Paging Mr. Powell | Financial Post
A look at the day ahead in European and global markets from Anshuman Daga:
The strong start to equity markets this year has got bulls excited but markets know it’s better to be well behaved before Federal Reserve Chair Jerome Powell speaks.
Asian stocks edged lower on Tuesday after recent gains even as Asian tourism-focused businesses geared up for a return of Chinese tourists after the country’s borders reopened on Monday.
European futures indicate a weaker open for stocks, which are basking at eight-month highs on growing hopes that the euro zone will only get a shallow recession, overcoming worries of a sharp slowdown.
Already, a drop in the region’s headline inflation points to easing price pressures.
Later on Tuesday, Fed boss Powell is set to make a speech that could give further clarity on the pace of rate hikes while U.S. inflation data out on Thursday will further cement expectations.
While money markets are pricing in a 25% chance of a half-point U.S. rate hike in February, down from around 50% a month ago, inflation data and Fed speakers will dictate market action.
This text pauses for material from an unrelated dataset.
Simulation summary

According to r²SCAN+rVV10, amorphous Si₀.₄₉₃B₀.₂₈₈N₀.₂₁₉:H (27 at.% H, density 2.413 g/cm³) (remark: a learned potential made the glass) has a harmonic specific heat at 500 K of 1.19 J/(g K) and a harmonic specific heat at 600 K of 1.29 J/(g K). At the DFT (r2SCAN) level, amorphous Fe61B34W5 (remark: a learned potential made the glass) shows a harmonic specific heat at 500 K of 0.490 J/(g K) and a harmonic specific heat at 600 K of 0.502 J/(g K). At the r²SCAN+rVV10 level, amorphous ZnGeTeOx (Zn:Ge:Te = 18:5:77) (remark: a learned potential made the glass) shows a harmonic specific heat at 100 K of 0.194 J/(g K), a harmonic specific heat at 150 K of 0.266 J/(g K), a harmonic specific heat at 200 K of 0.319 J/(g K), a harmonic specific heat at 250 K of 0.358 J/(g K), a harmonic specific heat at 300 K of 0.387 J/(g K) and a harmonic specific heat at 400 K of 0.424 J/(g K). According to r²SCAN+rVV10, amorphous SiZnOx (Si:Zn = 86:14) (remark: a learned potential made the glass) has a harmonic specific heat at 500 K of 0.894 J/(g K) and a harmonic specific heat at 600 K of 0.951 J/(g K). At the r²SCAN+rVV10 level, amorphous AlZrHfOx (Al:Zr:Hf = 56:26:18) (remark: a learned potential made the glass) shows a harmonic specific heat at 100 K of 0.164 J/(g K), a harmonic specific heat at 150 K of 0.269 J/(g K), a harmonic specific heat at 200 K of 0.358 J/(g K), a harmonic specific heat at 250 K of 0.428 J/(g K), a harmonic specific heat at 300 K of 0.481 J/(g K) and a harmonic specific heat at 400 K of 0.552 J/(g K). According to DFT (r2SCAN), Fe–Co–Si–B glass (39 at.% Fe, 31 at.% Co, 10 at.% Si and 20 at.% B) (remark: a learned potential made the glass) has a harmonic specific heat at 100 K of 0.226 J/(g K), a harmonic specific heat at 150 K of 0.332 J/(g K), a harmonic specific heat at 200 K of 0.399 J/(g K), a harmonic specific heat at 250 K of 0.442 J/(g K), a harmonic specific heat at 300 K of 0.470 J/(g K) and a harmonic specific heat at 400 K of 0.504 J/(g K). According to r²SCAN+rVV10, amorphous Sb38Ge24Se38 (remark: a learned potential made the glass) has a harmonic specific heat at 100 K of 0.198 J/(g K), a harmonic specific heat at 150 K of 0.230 J/(g K), a harmonic specific heat at 200 K of 0.244 J/(g K), a harmonic specific heat at 250 K of 0.251 J/(g K), a harmonic specific heat at 300 K of 0.256 J/(g K) and a harmonic specific heat at 400 K of 0.260 J/(g K). At the r²SCAN+rVV10 level, amorphous Al-Hf-O-N (cation ratio Al:Hf = 79:21, N/(N+O) = 0.46) (remark: a learned potential made the glass) shows a harmonic specific heat at 500 K of 0.615 J/(g K) and a harmonic specific heat at 600 K of 0.647 J/(g K). According to r²SCAN+rVV10, amorphous SiAlBOx (Si:Al:B = 58:33:9) (remark: a learned potential made the glass) has a harmonic specific heat at 500 K of 1.00 J/(g K) and a harmonic specific heat at 600 K of 1.07 J/(g K). At the r²SCAN+rVV10 level, amorphous TiLaOx (Ti:La = 66:34) (remark: a learned potential made the glass) shows a harmonic specific heat at 500 K of 0.583 J/(g K) and a harmonic specific heat at 600 K of 0.602 J/(g K). According to r²SCAN+rVV10, amorphous Si-Zr-O-N (cation ratio Si:Zr = 78:22, N/(N+O) = 0.76) (remark: a learned potential made the glass) has a harmonic specific heat at 500 K of 0.772 J/(g K) and a harmonic specific heat at 600 K of 0.822 J/(g K). According to r²SCAN+rVV10, amorphous HfAlLaTiOx (Hf:Al:La:Ti = 33:25:23:19) (remark: a learned potential made the glass) has a harmonic specific heat at 100 K of 0.155 J/(g K), a harmonic specific heat at 150 K of 0.234 J/(g K), a harmonic specific heat at 200 K of 0.297 J/(g K), a harmonic specific heat at 250 K of 0.344 J/(g K), a harmonic specific heat at 300 K of 0.380 J/(g K) and a harmonic specific heat at 400 K of 0.425 J/(g K). According to r²SCAN+rVV10, amorphous InZnZrOx (In:Zn:Zr = 79:11:10) (remark: a learned potential made the glass) has a harmonic specific heat at 100 K of 0.173 J/(g K), a harmonic specific heat at 150 K of 0.250 J/(g K), a harmonic specific heat at 200 K of 0.308 J/(g K), a harmonic specific heat at 250 K of 0.350 J/(g K), a harmonic specific heat at 300 K of 0.379 J/(g K) and a harmonic specific heat at 400 K of 0.415 J/(g K). According to r²SCAN+rVV10, amorphous Si72Ca28 oxide (remark: a learned potential made the glass) has a harmonic specific heat at 500 K of 0.932 J/(g K) and a harmonic specific heat at 600 K of 0.986 J/(g K). At the r²SCAN+rVV10 level, amorphous Ge–Sb–Te–Se (10 at.% Ge, 25 at.% Sb, 10 at.% Te and 55 at.% Se) (remark: a learned potential made the glass) shows a harmonic specific heat at 500 K of 0.262 J/(g K) and a harmonic specific heat at 600 K of 0.263 J/(g K). According to r²SCAN+rVV10, amorphous Si66Zr22Al12 oxynitride with 66% N (remark: a learned potential made the glass) has a harmonic specific heat at 100 K of 0.179 J/(g K), a harmonic specific heat at 150 K of 0.305 J/(g K), a harmonic specific heat at 200 K of 0.417 J/(g K), a harmonic specific heat at 250 K of 0.512 J/(g K), a harmonic specific heat at 300 K of 0.590 J/(g K) and a harmonic specific heat at 400 K of 0.704 J/(g K). According to r²SCAN+rVV10, amorphous SiC (atomic ratio Si:C = 11:89, density 3.115 g/cm³) (remark: a learned potential made the glass) has a harmonic specific heat at 500 K of 1.15 J/(g K) and a harmonic specific heat at 600 K of 1.30 J/(g K). According to r²SCAN+rVV10, amorphous Si-Al-O-N (cation ratio Si:Al = 78:22, N/(N+O) = 0.6) (remark: a learned potential made the glass) has a harmonic specific heat at 100 K of 0.193 J/(g K), a harmonic specific heat at 150 K of 0.349 J/(g K), a harmonic specific heat at 200 K of 0.490 J/(g K), a harmonic specific heat at 250 K of 0.612 J/(g K), a harmonic specific heat at 300 K of 0.715 J/(g K) and a harmonic specific heat at 400 K of 0.868 J/(g K). At the r²SCAN+rVV10 level, amorphous germanium silicon oxide (Si/(Ge+Si) = 0.42) (remark: a learned potential made the glass) shows a harmonic specific heat at 100 K of 0.234 J/(g K), a harmonic specific heat at 150 K of 0.346 J/(g K), a harmonic specific heat at 200 K of 0.436 J/(g K), a harmonic specific heat at 250 K of 0.509 J/(g K), a harmonic specific heat at 300 K of 0.569 J/(g K) and a harmonic specific heat at 400 K of 0.658 J/(g K). At the r²SCAN+rVV10 level, amorphous As–Te–Se (39 at.% As, 13 at.% Te and 48 at.% Se) (remark: a learned potential made the glass) shows a harmonic specific heat at 100 K of 0.215 J/(g K), a harmonic specific heat at 150 K of 0.252 J/(g K), a harmonic specific heat at 200 K of 0.270 J/(g K), a harmonic specific heat at 250 K of 0.279 J/(g K), a harmonic specific heat at 300 K of 0.285 J/(g K) and a harmonic specific heat at 400 K of 0.290 J/(g K). According to r²SCAN+rVV10, amorphous SiPBAlOx (Si:P:B:Al = 64:20:9:7) (remark: a learned potential made the glass) has a harmonic specific heat at 100 K of 0.267 J/(g K), a harmonic specific heat at 150 K of 0.417 J/(g K), a harmonic specific heat at 200 K of 0.544 J/(g K), a harmonic specific heat at 250 K of 0.652 J/(g K), a harmonic specific heat at 300 K of 0.743 J/(g K) and a harmonic specific heat at 400 K of 0.884 J/(g K). According to r²SCAN+rVV10, amorphous As–Te–Se (29 at.% As, 56 at.% Te and 15 at.% Se) (remark: a learned potential made the glass) has a harmonic specific heat at 100 K of 0.187 J/(g K), a harmonic specific heat at 150 K of 0.211 J/(g K), a harmonic specific heat at 200 K of 0.221 J/(g K), a harmonic specific heat at 250 K of 0.227 J/(g K), a harmonic specific heat at 300 K of 0.230 J/(g K) and a harmonic specific heat at 400 K of 0.233 J/(g K). According to r²SCAN+rVV10, amorphous Si-Zr-O-N (cation ratio Si:Zr = 92:8, N/(N+O) = 0.17) (remark: a learned potential made the glass) has a harmonic specific heat at 100 K of 0.225 J/(g K), a harmonic specific heat at 150 K of 0.367 J/(g K), a harmonic specific heat at 200 K of 0.489 J/(g K), a harmonic specific heat at 250 K of 0.592 J/(g K), a harmonic specific heat at 300 K of 0.679 J/(g K) and a harmonic specific heat at 400 K of 0.810 J/(g K). According to r²SCAN+rVV10, amorphous Hf74Al17Si9 oxide (remark: a learned potential made the glass) has a harmonic specific heat at 100 K of 0.123 J/(g K), a harmonic specific heat at 150 K of 0.187 J/(g K), a harmonic specific heat at 200 K of 0.239 J/(g K), a harmonic specific heat at 250 K of 0.279 J/(g K), a harmonic specific heat at 300 K of 0.310 J/(g K) and a harmonic specific heat at 400 K of 0.350 J/(g K).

In Japan, consumer inflation exceeded the central bank’s 2% target for a seventh straight month in a sign of broadening inflationary pressure.
Meanwhile, the French need to prepare to work longer than they do now.
French Prime Minister Elisabeth Borne is set to unveil a pension reform that is already angering unions and a large majority of voters and will be a key test of President Emmanuel Macron’s ability to implement change.
And in news from the sporting world, Bloomberg News reported that English Premier League clubs Manchester United Plc, Tottenham Hotspur, or Liverpool FC are being targeted by Qatar Sports Investments over a potential acquisition.
Key developments that could influence markets on Tuesday:
Speakers: ECB Governing Council member and Bank of Portugal governor Mario Centeno speaks before lawmakers at 1630 GMT, Speech by ECB board member Isabel Schnabel at 1010 GMT
U.S. speakers: Federal Reserve Chair Jerome Powell participates in a panel discussion before the Sveriges Riksbank International Symposium on Central Bank Independence.